The right hon. and learned Member for Rushcliffe (Mr Clarke) has rightly pointed out that we could find ourselves in a situation in which no deal is reached because the discussions and negotiations have collapsed. There is no certainty that the motion would then come forward. When the Secretary of State was intervened on and asked what would happen if no deal were to materialise, he said that the Government would come forward with a statement. When he was asked how the Government were going to prevent us from falling over the cliff, no answer was forthcoming. This is an incredibly important point. We have a duty to safeguard our constituents from harm. That harm could affect not only their livelihoods and their jobs but all the revenues that taxpayers pay towards our public services. So if we care about our NHS, we have to ensure that there is a safeguard in place. If we care about schools and council services, we need this insurance policy in place. We should not go through such a crucially important issue without those particular safeguards.

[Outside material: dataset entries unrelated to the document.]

H 10.962 4.998 5.433
O 7.245 5.068 5.391
H 2.371 6.741 5.433
O 9.626 6.812 5.391
H 4.751 8.485 5.433
O 12.007 8.555 5.391
H 7.132 10.228 5.433
O 3.415 10.299 5.391
O 6.676 0.872 6.001
O 9.057 2.615 6.001
O 11.438 4.358 6.001
O 2.846 6.102 6.001
O 5.227 7.845 6.001
O 7.608 9.588 6.001
Ti 0 0 7.27
Ti 5.486 0 7.27
O 9.032 0.152 7.27
O 4.321 1.591 7.27
Ti 2.381 1.743 7.27
Ti 7.867 1.743 7.27
O 11.413 1.895 7.27
O 6.701 3.335 7.27
Ti 4.761 3.487 7.27
Ti 10.247 3.487 7.27
O 2.821 3.639 7.27
O 9.082 5.078 7.27
Ti 1.656 5.23 7.27
Ti 7.142 5.23 7.27
O 5.202 5.382 7.27
O 11.463 6.821 7.27
Ti 4.037 6.973 7.27
Ti 9.523 6.973 7.27
O 7.583 7.125 7.27
O 2.871 8.565 7.27
Ti 6.417 8.717 7.27
Ti 11.903 8.717 7.27
O 9.963 8.869 7.27
O 5.252 10.308 7.27
O 6.676 0.872 8.538
O 9.057 2.615 8.538
O 11.438 4.358 8.538
O 2.846 6.102 8.538
O 5.227 7.845 8.538
O 7.608 9.588 8.538
O 0.033 0.012 9.291
O 2.42 1.761 9.329
O 4.745 3.458 9.325
O 7.159 5.221 9.303
O 9.532 6.974 9.315
O 11.896 8.707 9.304
Ti 13.127 9.604 10.386
Ti 1.303 0.928 10.503
Ti 6.683 0.866 10.531
O 11.002 2.458 10.548
Ti 9.072 2.614 10.522
Ti 5.883 4.293 10.482
Ti 11.441 4.345 10.481
O 9.496 4.505 10.547
O 4.798 5.95 10.533
Ti 2.867 6.109 10.463
Ti 8.319 6.085 10.463
O 11.885 6.256 10.538
Ti 10.701 7.807 10.528
O 3.294 8.009 10.522
Ti 7.618 9.583 10.492
O 8.632 0.713 10.556
O 4.759 1.01 10.591
O 7.136 2.762 10.568
O 2.411 4.212 10.618
O 7.18 7.683 10.573
Ti 5.227 7.839 10.635
O 9.565 9.429 10.568
O 5.676 9.731 10.561
Ti 3.594 2.614 10.747
O 10.944 0 11.817
O 7.145 5.236 11.814
O 11.935 8.713 11.833
O 2.383 1.701 11.88
O 4.813 3.496 11.874
O 9.566 6.964 11.89
O 11.394 4.362 12.507
O 2.886 6.174 12.482
O 7.587 9.578 12.533
O 6.722 0.9 12.612
O 9.089 2.623 12.634
O 5.173 7.834 12.602
Ti 10.955 0.06 13.577
Ti 1.842 5.048 13.551
Ti 7.107 5.258 13.577
Ti 11.878 8.795 13.598
Ti 7.882 1.766 13.698
O 2.864 3.572 13.799
O 9.056 5.08 13.838
Ti 9.475 7.011 13.774
Ti 6.451 8.758 13.775
O 9.968 8.895 13.838
O 5.183 10.275 13.848
O 9.048 0.167 13.946
O 4.344 1.605 13.91
O 11.418 1.91 13.875
O 6.75 3.372 13.906
Ti 10.344 3.649 13.922
O 5.216 5.398 13.851
Ti 3.893 6.967 13.909
O 7.564 7.107 13.871
Ti 8.671 10.403 13.923
Ti 2.378 1.657 14.046
O 2.838 8.62 13.954
Ti 4.846 3.488 14.054
O 11.496 6.958 14.089
O 11.528 4.593 15.038
O 2.679 6.055 14.972
O 7.551 9.567 15.015
Cl 6.69 0.804 15.688
Cl 9.15 2.702 15.713
Cl 5.199 7.805 15.713
Al 11.861 6.237 15.807
Cl 9.565 6.798 16.225
Cl 2.267 1.597 16.259
Cl 4.824 3.696 16.264
H 12.533 8.192 17.224
C 12.514 7.11 17.411
H 2.559 6.807 17.661
H 11.129 2.927 17.876
H 2.333 4.209 17.93
H 10.8 4.631 18.174
H 11.867 6.956 18.276
C 11.283 3.741 18.586
C 1.793 3.967 18.848
H 2.26 3.071 19.262
H 10.749 3.486 19.503
H 1.957 4.783 19.553

The free adsorbate (AlC3H9), relaxed in r2SCAN+rVV10:
13
AlC3H9
Al -0.002 -0.003 -0.001
C -1.199 0.987 1.184
H -1.628 1.882 0.73
H -0.662 1.31 2.083
H -2.025 0.364 1.541
C 0.615 -1.787 0.5
H 0.281 -2.533 -0.229
H 0.268 -2.114 1.482
H 1.708 -1.845 0.5
C 0.582 0.797 -1.684
H 1.019 1.787 -1.524
H -0.27 0.957 -2.354
H 1.314 0.197 -2.229
Relaxed structures from a DFT study of an O vacancy near the interface of amorphous HfO2 on amorphous InGaZn4O7

They can include metastable forms and reference structures, such as a clean host or a free molecule. Learned potentials proposed many of the starting structures, and made any amorphous part.

A reaction's end (Ga11HHf40In11O156Zn44, charge +1), relaxed in r2SCAN:
263
Lattice="11 0 0 0 11 0 0 0 26.5684" pbc="T T T"
O 4.406 8.637 0.124
O 10.953 7.137 0.575
O 2.958 6.502 0.653
In 1.458 2.55 0.85
O 6.8 9.001 0.889
O 9.721 9.522 0.877
Zn 7.339 7.133 1.11
Zn 0.16 10.811 1.05
O 6.178 5.572 1.323
Zn 5.889 1.829 1.434
Zn 2.845 8.404 1.372
O 5.164 0.01 1.524
O 1.302 4.515 1.497
O 1.857 9.992 1.519
In 8 10.555 1.567
Zn 4.411 6.019 1.936
O 10.849 1.605 2.033
Zn 3.322 0.093 2.164
Zn 10.16 7.963 2.178
O 7.786 1.477 2.322
Zn 5.558 9.193 2.449
O 2.612 1.894 2.496
O 5.381 3.281 2.596
O 8.887 4.155 2.708
Zn 6.915 4.396 2.706
Ga 9.291 2.39 2.778
O 8.42 7.285 2.804
O 4.267 7.851 2.81
Zn 1.47 5.217 3.243
O 3.448 5.489 3.642
O 7.056 9.981 3.568
Zn 0.98 1.883 3.722
O 0.106 6.524 3.721
In 3.72 3.253 3.753
O 10.273 9.199 3.896
O 3.986 10.584 4.016
In 9.029 5.738 4.14
Zn 5.787 0.249 4.36
Zn 8.199 8.7 4.435
O 9.958 1.903 4.523
O 1.713 3.571 4.48
Ga 3.714 7.17 4.482
O 7.068 4.911 4.648
O 2.203 8.355 4.629
Zn 10.14 10.964 4.688
Ga 0.401 7.994 4.791
O 5.015 2.064 5.024
O 1.265 0.309 5.097
Ga 2.743 10.058 5.186
Zn 6.346 3.369 5.462
O 8.277 7.232 5.704
O 5.037 7.412 5.722
O 9.982 4.981 5.908
Zn 0.981 4.71 5.958
Zn 9.534 3.066 6.115
Zn 6.464 6.134 6.108
O 8.877 10.432 6.076
H 0.002 8.082 6.35
O 6.001 10.855 6.373
O 2.218 6.103 6.485
Ga 1.163 1.377 6.633
O 7.736 2.44 6.738
Zn 4.653 1.304 6.751
Zn 5.399 9.001 6.778
Ga 7.658 0.533 6.928
O 0.424 3.008 6.94
O 5.284 4.47 6.872
O 3.341 9.506 6.894
O 2.83 1.14 7.391
In 9.312 6.496 7.39
Zn 3.642 5.217 7.486
Zn 10.04 9.725 7.463
O 0.066 0.35 7.706
Zn 2.232 7.657 7.654
O 7.506 5.527 7.984
In 6.524 3.634 8.429
O 6.375 8.35 8.382
O 5.217 1.977 8.501
Ga 2.667 10.472 8.452
O 7.75 0.244 8.734
Zn 0.622 3.89 8.734
O 10.612 5.549 8.728
O 9.465 8.35 8.655
O 1.413 9.083 8.684
O 2.583 4.13 8.924
O 3.606 6.895 8.921
Zn 3.31 2.343 9.226
Ga 0.231 0.941 9.455
Zn 4.685 8.395 9.535
Zn 5.749 0.534 9.647
O 4.182 10.257 9.597
In 6.675 6.43 9.676
O 2.031 0.752 9.822
O 10.659 2.602 9.836
In 7.729 9.322 9.81
O 5.327 4.838 10.052
In 0.024 8.924 10.302
O 10.118 10.829 10.348
Zn 8.274 1.349 10.422
O 7.364 3.103 10.399
In 3.288 5.49 10.487
Ga 10.287 5.91 10.483
O 8.428 6.105 10.868
O 6.079 7.995 10.914
O 4.08 2.067 11.04
O 0.618 7.07 10.996
O 6.924 10.959 11.085
Zn 5.586 3.313 11.396
O 8.991 8.812 11.452
In 3.32 10.975 11.544
Zn 8.414 4.254 11.636
O 10.419 4.549 11.733
Zn 10.766 2.625 11.801
O 1.586 9.746 11.864
O 2.284 4.568 12.095
O 3.733 6.862 12.124
Zn 2.087 7.924 12.191
Zn 9.431 10.591 12.223
O 9.088 1.566 12.283
Zn 2.752 2.646 12.412
Zn 8.304 7.376 12.556
O 4.715 9.737 12.574
Ga 5.163 7.941 12.651
Zn 6.382 10.768 12.947
O 1.023 1.793 12.966
Zn 0.569 5.421 13.095
O 5.146 3.995 13.174
O 6.567 6.999 13.434
O 3.707 0.931 13.46
O 8.18 4.078 13.552
Zn 3.493 5.109 13.624
Zn 1.034 10.856 13.706
O 6.539 1.603 13.766
O 1.388 7.096 13.774
Ga 8.277 2.248 13.865
O 9.559 6.642 13.875
O 10.215 9.946 13.857
Zn 6.489 5.062 13.992
Zn 10.749 8.101 14.349
O 7.194 9.566 14.258
O 2.954 3.194 14.4
O 10.931 4.243 14.632
Zn 4.076 10.259 14.61
Hf 4.809 2.23 14.685
O 4.536 8.197 14.694
O 2.183 9.698 14.851
Hf 1.143 2.678 14.996
O 9.331 1.502 15.176
Hf 9.286 5.24 15.351
O 3.116 5.746 15.436
Hf 2.582 7.7 15.425
Hf 8.757 10.309 15.371
Hf 6.527 7.826 15.545
O 1 0.837 15.597
O 7.275 5.873 15.622
O 4.763 0.674 16.015
O 5.108 3.756 16.039
O 8.479 8.33 16.119
O 8.204 3.731 16.219
O 0.661 7.902 16.162
O 7.536 0.448 16.528
O 10.277 9.97 16.604
O 1.832 3.305 16.811
Hf 1.33 10.27 16.877
O 5.386 6.57 17.01
O 5.879 9.099 17.006
Hf 3.388 4.628 17.128
O 9.823 6.01 17.123
Hf 8.731 2.046 17.23
O 2.922 8.781 17.169
Hf 6.609 4.702 17.382
Hf 10.119 8.015 17.48
Hf 5.848 0.066 17.665
O 1.954 0.696 18.086
O 10.246 3.499 18.073
Hf 4.476 7.919 18.195
O 10.168 1.011 18.283
O 7.25 2.863 18.333
O 2.974 6.232 18.305
Hf 0.909 2.3 18.521
O 4.89 4.269 18.501
O 0.356 9.379 18.645
O 7.689 5.806 18.737
O 8.762 8.666 18.919
O 7.507 0.301 18.994
O 4.734 9.877 18.969
O 5.091 1.492 19.206
O 2.317 3.804 19.214
Hf 9.568 5.102 19.187
O 0.273 6.83 19.306
Hf 9.362 10.605 19.573
O 5.64 7.415 19.832
Hf 4.187 3.231 20.093
Hf 1.841 5.675 20.082
Hf 7.208 1.991 20.319
Hf 7.665 7.689 20.296
O 8.647 3.639 20.388
Hf 1.076 8.777 20.386
O 0.628 1.998 20.522
O 2.758 7.571 20.602
O 2.395 10.314 20.573
Hf 4.356 10.973 20.557
O 10.948 4.671 20.746
O 8.985 1.125 20.847
O 8.981 6.401 20.936
O 5.897 3.419 21.11
O 10.878 10.346 21.056
O 3.333 1.671 21.189
O 3.57 5.003 21.192
O 8.348 9.52 21.288
O 6.165 0.52 21.428
Hf 10.011 2.744 21.577
Hf 4.69 7.379 21.669
Hf 1.583 0.723 21.847
O 4.713 9.443 21.888
O 10.952 7.989 22.073
O 6.713 7.981 22.161
O 1.405 5.953 22.317
Hf 10.22 5.898 22.467
O 7.858 2.539 22.671
O 5.734 5.886 22.655
Hf 6.598 10.037 22.709
Hf 9.887 9.878 22.854
O 10.839 1.156 22.955
O 1.733 3.265 22.958
Hf 6.541 4.074 22.972
O 1.632 9.732 23.015
Hf 2.954 4.689 23.143
O 10.303 3.947 23.215
O 8.277 5.495 23.441
O 3.564 7.309 23.362
Hf 1.531 7.718 23.477
O 4.623 3.49 23.633
O 8.281 10.892 23.561
O 2.36 1.01 23.793
O 8.835 8.278 23.794
Hf 7.114 7.081 24.099
O 5.722 0.607 24.239
Hf 0.54 2.484 24.491
O 10.96 6.727 24.501
O 6.051 8.898 24.501
Hf 7.763 1.522 24.646
O 10.777 9.688 24.747
Hf 4.059 1.902 24.862
Zn 9.139 4.155 24.908
O 2.459 5.698 24.861
O 7.18 3.589 24.973
Hf 1.837 10.449 25.007
O 9.546 2.11 25.115
O 5.602 6.127 25.265
O 2.143 8.429 25.302
Hf 3.921 7.182 25.458
O 2.394 2.933 25.593
Hf 9.848 8.111 25.65
O 3.659 0.043 25.775
O 10.988 4.117 25.764
O 8.191 7.004 25.92
Hf 5.565 10.21 26.043
O 0.818 0.9 26.063
O 7.281 0.423 26.319
Zn 5.912 4.417 26.265
O 5.098 2.631 26.392
Hf 1.09 5.666 26.407

A reaction's end (Ga11HHf40In11O156Zn44, charge +1), relaxed in r2SCAN:
263
Lattice="11 0 0 0 11 0 0 0 26.5684" pbc="T T T"
O 4.395 8.604 0.127
O 2.96 6.464 0.64
O 10.975 7.114 0.574
In 1.469 2.517 0.843
O 6.777 8.956 0.89
O 9.723 9.475 0.915
Zn 0.133 10.794 1.028
Zn 7.347 7.091 1.098
O 6.149 5.549 1.307
Zn 5.883 1.771 1.426
Zn 2.818 8.36 1.377
O 1.847 9.967 1.434
O 1.317 4.478 1.485
O 5.146 10.961 1.532
In 7.985 10.49 1.587
O 10.844 1.571 1.997
Zn 4.396 5.998 1.961
Zn 3.3 0.038 2.164
O 7.765 1.412 2.325
Zn 10.273 7.932 2.264
Zn 5.523 9.125 2.45
O 2.595 1.838 2.487
O 5.351 3.227 2.566
O 8.864 4.087 2.599
Zn 6.893 4.328 2.647
Ga 9.279 2.329 2.74
O 8.447 7.249 2.738
O 4.196 7.821 2.839
Zn 1.444 5.196 3.233
O 3.431 5.439 3.638
O 7.003 9.918 3.576
Zn 0.955 1.831 3.713
In 3.699 3.209 3.729
O 0.092 6.501 3.686
In 9.034 5.666 4.02
O 10.242 9.097 4.024
O 3.928 10.541 4.034
Zn 5.738 0.186 4.365
Zn 8.204 8.622 4.353
O 9.955 1.837 4.477
O 1.704 3.514 4.459
Ga 3.613 7.116 4.524
O 7.068 4.852 4.567
O 2.098 8.28 4.685
Zn 10.136 10.883 4.716
O 5.005 2.033 5.02
O 1.252 0.298 5.129
Ga 0.273 7.801 5.104
Ga 2.663 9.977 5.174
Zn 6.327 3.355 5.425
O 8.174 7.163 5.622
O 4.979 7.384 5.735
O 9.984 4.842 5.761
Zn 0.993 4.667 5.912
Zn 6.473 6.132 5.999
Zn 9.528 2.975 6.051
O 8.814 10.578 6.094
O 2.28 6.04 6.423
O 5.941 10.834 6.42
Ga 1.192 1.357 6.655
Zn 4.629 1.303 6.753
O 7.717 2.462 6.761
O 5.363 4.513 6.85
Zn 5.365 8.971 6.757
O 0.417 2.971 6.943
O 3.291 9.491 6.911
Ga 7.543 0.59 6.958
In 9.475 6.451 7.136
Zn 3.702 5.218 7.446
O 2.85 1.158 7.466
Zn 2.245 7.644 7.581
Zn 9.684 10.162 7.742
O 0.257 0.283 7.838
O 7.655 5.556 7.966
H 10.804 8.263 8.157
In 6.615 3.694 8.389
O 6.409 8.401 8.393
O 5.306 2.018 8.455
O 9.896 8.371 8.513
Ga 2.662 10.455 8.483
O 8.094 0.148 8.71
Zn 0.643 3.906 8.702
O 10.666 5.573 8.684
O 2.614 4.142 8.895
O 3.631 6.865 8.868
O 1.56 8.986 8.872
Zn 3.329 2.375 9.185
Ga 0.336 0.999 9.543
Zn 4.62 8.382 9.504
In 6.756 6.495 9.59
O 4.2 10.263 9.634
O 10.678 2.636 9.844
O 2.115 0.776 9.922
Zn 5.487 0.829 9.93
O 5.404 4.903 10.025
In 7.418 9.467 9.975
Zn 8.339 1.405 10.374
O 7.416 3.142 10.372
Ga 10.29 5.926 10.423
In 0.099 9.003 10.442
In 3.35 5.478 10.456
O 10.24 10.891 10.456
O 8.45 6.165 10.857
O 6.022 8.001 10.901
O 4.202 2.105 10.988
O 6.847 0.159 11.094
O 0.532 7.101 11.096
Zn 5.653 3.43 11.39
O 8.886 8.908 11.384
Zn 8.432 4.303 11.622
In 3.294 10.921 11.591
O 10.424 4.576 11.703
Zn 10.777 2.661 11.822
O 2.325 4.547 12.048
O 1.597 9.709 11.957
O 3.752 6.852 12.119
Zn 2.105 7.868 12.209
O 9.082 1.606 12.284
Zn 9.412 10.645 12.25
Zn 2.796 2.634 12.393
Zn 8.334 7.417 12.531
O 4.751 9.752 12.597
Ga 5.163 7.946 12.674
O 1.044 1.794 12.952
Zn 6.367 10.841 13.002
Zn 0.524 5.46 13.073
O 5.152 4.026 13.172
O 3.732 0.961 13.417
O 6.598 7.03 13.425
O 8.186 4.113 13.535
Zn 3.468 5.115 13.616
Zn 1.021 10.861 13.743
O 6.553 1.653 13.802
O 1.407 7.074 13.802
O 10.212 9.935 13.844
Ga 8.294 2.288 13.879
O 9.57 6.663 13.858
Zn 6.497 5.097 13.977
O 7.211 9.599 14.245
O 2.955 3.201 14.389
Zn 10.769 8.103 14.371
O 10.922 4.244 14.606
Zn 4.083 10.272 14.636
Hf 4.814 2.263 14.695
O 4.545 8.191 14.687
O 2.202 9.698 14.864
Hf 1.142 2.685 14.986
O 9.351 1.51 15.17
Hf 9.284 5.252 15.338
O 3.13 5.741 15.444
Hf 2.599 7.693 15.448
Hf 8.768 10.316 15.379
Hf 6.539 7.835 15.55
O 1.016 0.84 15.591
O 7.277 5.88 15.616
O 4.766 0.681 15.997
O 5.104 3.762 16.046
O 8.485 8.337 16.112
O 8.208 3.732 16.198
O 0.677 7.896 16.171
O 7.547 0.458 16.527
O 10.298 9.962 16.597
O 1.825 3.308 16.799
Hf 1.345 10.271 16.887
O 5.404 6.59 17.008
O 5.884 9.117 16.997
Hf 3.379 4.631 17.145
O 9.824 6.011 17.106
Hf 8.741 2.058 17.231
O 2.936 8.791 17.178
Hf 6.615 4.707 17.382
Hf 10.134 8.008 17.492
Hf 5.857 0.08 17.669
O 1.964 0.703 18.086
O 10.245 3.5 18.065
Hf 4.493 7.928 18.2
O 10.173 1.005 18.277
O 7.255 2.869 18.326
O 2.98 6.247 18.304
Hf 0.907 2.301 18.521
O 4.895 4.28 18.5
O 0.376 9.37 18.648
O 7.696 5.804 18.724
O 8.768 8.667 18.914
O 7.506 0.302 18.993
O 4.746 9.886 18.968
O 5.094 1.495 19.198
O 2.321 3.815 19.192
Hf 9.573 5.108 19.187
O 0.255 6.809 19.278
Hf 9.362 10.605 19.583
O 5.646 7.421 19.835
Hf 4.19 3.233 20.092
Hf 1.83 5.672 20.091
Hf 7.211 1.995 20.324
Hf 7.671 7.701 20.308
O 8.652 3.64 20.386
Hf 1.083 8.789 20.402
O 0.629 1.997 20.516
O 2.747 7.563 20.617
O 2.4 10.318 20.586
Hf 4.361 10.977 20.561
O 10.949 4.667 20.742
O 8.988 1.129 20.842
O 8.977 6.398 20.936
O 5.897 3.42 21.106
O 10.876 10.346 21.06
O 3.336 1.676 21.181
O 3.556 4.981 21.194
O 8.354 9.518 21.284
O 6.168 0.519 21.425
Hf 10.013 2.745 21.579
Hf 4.694 7.376 21.676
Hf 1.582 0.731 21.857
O 4.714 9.444 21.887
O 10.954 7.968 22.062
O 6.714 7.986 22.166
O 1.402 5.926 22.316
Hf 10.206 5.896 22.482
O 5.744 5.88 22.633
O 7.851 2.531 22.665
Hf 6.596 10.04 22.72
O 1.716 3.214 22.935
Hf 9.904 9.859 22.876
O 10.834 1.147 22.954
Hf 6.54 4.067 22.977
O 1.587 9.713 23.018
Hf 2.932 4.646 23.14
O 10.297 3.942 23.216
O 8.273 5.482 23.437
O 3.57 7.302 23.361
Hf 1.535 7.691 23.474
O 4.618 3.473 23.625
O 8.289 10.882 23.56
O 2.376 0.97 23.787
O 8.848 8.26 23.794
Hf 7.118 7.074 24.099
O 5.727 0.583 24.226
Hf 0.527 2.463 24.498
O 10.957 6.713 24.492
O 6.052 8.883 24.503
Hf 7.753 1.501 24.658
O 2.453 5.678 24.842
O 10.766 9.679 24.781
Hf 4.062 1.874 24.852
Zn 9.134 4.14 24.915
O 7.18 3.572 24.972
Hf 1.837 10.422 25.021
O 9.538 2.091 25.116
O 5.604 6.101 25.243
O 2.144 8.402 25.292
Hf 3.922 7.152 25.458
O 2.397 2.917 25.573
Hf 9.854 8.088 25.679
O 3.665 0.021 25.771
O 10.983 4.098 25.755
O 8.196 6.978 25.91
O 0.816 0.891 26.045
Hf 5.558 10.176 26.056
O 7.28 0.382 26.322
Zn 5.899 4.391 26.26
O 5.112 2.59 26.376
Hf 1.098 5.638 26.407

A reaction's end (Ga11HHf40In11O156Zn44, charge +1), relaxed in HSE06:
263
Lattice="11 0 0 0 11 0 0 0 26.5684" pbc="T T T"
O 4.411 8.639 0.104
O 2.956 6.509 0.637
O 10.952 7.136 0.565
Be -3.803 2.563 15.603
Be -2.3 4.134 15.623
Be -6.851 5.169 15.56
Be -0.796 5.736 15.617
Be -3.074 6.289 15.566
Be -4.054 1.235 17.335
Be -6.321 1.764 17.329
Be -0.291 2.296 17.331
Be -4.836 3.384 17.346
Be -7.096 3.899 17.317
Be -5.576 5.524 17.339
Be -2.546 2.849 17.358
Be -1.021 4.452 17.369
Be -3.306 4.987 17.366
Be 0.491 6.06 17.358
Be -1.797 6.614 17.354
Be 0.718 1.431 19.113
Be -1.558 1.978 19.114
Be -3.816 2.518 19.123
Be -6.085 3.051 19.11
Be -0.039 3.594 19.123
Be -2.303 4.125 19.142
Be -4.569 4.663 19.133
Be -6.837 5.195 19.124
Be -0.788 5.737 19.127
Be -3.063 6.279 19.119
Be -5.333 6.816 19.106
Be -6.318 1.757 20.892
Be -0.279 2.296 20.892
Be -2.542 2.833 20.904
Be -4.812 3.375 20.901
Be -7.081 3.909 20.896
Be -1.031 4.452 20.913
Be -3.303 4.984 20.907
Be -5.567 5.527 20.902
Be 0.478 6.061 20.9
Be -1.791 6.604 20.898
Be -4.057 7.141 20.89
Be 0.721 1.429 22.664
Be -1.55 1.963 22.67
Be -3.814 2.506 22.673
Be -6.079 3.041 22.669
Be -0.038 3.583 22.676
Be -2.304 4.117 22.685
Be -4.564 4.659 22.685
Be -6.838 5.195 22.674
Be -0.792 5.737 22.685
Be -3.056 6.274 22.668
Be -5.328 6.809 22.661
Be -6.313 1.744 24.431
Be -0.278 2.295 24.442
Be -5.57 5.518 24.446
Be -1.785 6.598 24.45
Be -4.056 7.132 24.432
Be -2.54 2.824 24.459
Be -4.802 3.366 24.455
Be 1.226 3.906 24.454
Be -1.034 4.451 24.474
Be -3.298 4.979 24.462
Be 0.476 6.055 24.451
Be -1.538 1.955 26.205
Be -3.826 2.487 26.228
Be -6.082 3.036 26.192
Be -0.041 3.582 26.238
Be -4.56 4.65 26.24
Be 1.454 5.2 26.232
Be -3.044 6.273 26.216
Be -5.324 6.793 26.184
Be 0.727 7.352 26.192
Be -2.3 4.111 26.261
Be -0.781 5.759 26.274
Be -6.285 7.59 27.942
Be -0.272 2.23 27.98
Be -2.598 2.821 27.978
Be -4.827 3.346 28.016
Be 1.268 3.894 28.037
Be -5.578 5.535 27.956
Be -4.08 7.09 27.963
Be -1.021 4.481 28.07
Be -3.312 5.004 28.112
Be 0.515 6.074 28.055
Be -1.826 6.627 28.093
Ga -5.948 2.566 30.016
Ga -1.678 2.21 30.109
As -3.692 3.76 30.068
As 0.149 3.9 30.091
In -3.868 5.517 32.046
In 0.332 5.538 32.136
As -5.93 7.138 32.091
As -1.774 7.026 32.258
Ga -5.911 2.542 34.2
Ga -1.779 2.588 34.225
As -3.864 3.931 34.166
As 0.325 3.903 34.19
In -3.849 5.507 36.275
In 0.305 5.507 36.275
As -5.926 7.104 36.275
As -1.772 7.104 36.275
Ga -5.926 2.547 38.352
Ga -1.772 2.547 38.352
As -3.849 3.909 38.352
As 0.305 3.909 38.352
In -3.849 5.507 40.429
In 0.305 5.507 40.429
As -5.926 7.104 40.429
As -1.772 7.104 40.429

Does my hon. Friend recall that, during the general election, the Prime Minister said that she was being obstructed in Parliament and needed a big majority? Well, she got her answer at that election. Coming back to another point that my hon. Friend has made, the midlands rely on trade, and we should not be jeopardising hundreds of thousands of jobs in the west midlands.
My hon. Friend says it perfectly. We would be failing in our duty if we were simply to delegate all our decisions to the Prime Minister and say, “That’s it. Everything has been done.” Leaving the customs union or the single market was not on the ballot paper, and those are things on which we have a right to express our view.
I want to conclude. The other problem with the deal is the future relationship, because when that motion comes, my constituents expect that it will be about not just the divorce proceedings, the money and the process of leaving, but what our future relationship will be. It must be. If there is simply a side of A4—a flimsy statement of words—with the famous fudge that we are so used to hearing about stapled as an annex to the back of it, that will be unacceptable. We have a duty to press Ministers to do a proper deal that safeguards our constituents’ interests. As MPs, we must ensure that we exercise pressure on the Government to do things properly.
The right hon. and learned Member for Beaconsfield clearly now has the majority of the House with him, because we would not see the Government Chief Whip scuttling around so rapidly—I have never seen him move so quickly—trying to find a form of words. I hope that the right hon. and learned Gentleman will take this opportunity to get his amendment in lieu in the Bill now and send it to the House of Lords. The Lords can always amend, change it or look at it again, and we can come back to this next week and do things properly. It is not our fault that only 12 hours were allocated to this whole ridiculous process; we could have had far longer. The Government have made their bed, and they must now lie in in it. They set up this process, and they cannot realistically complain, “Ooh, I didn’t have the chance to read this overnight.” If they want a particular change, they need to accept the will of the House. They can always table amendments in the House of Lords. That seems the best way forward.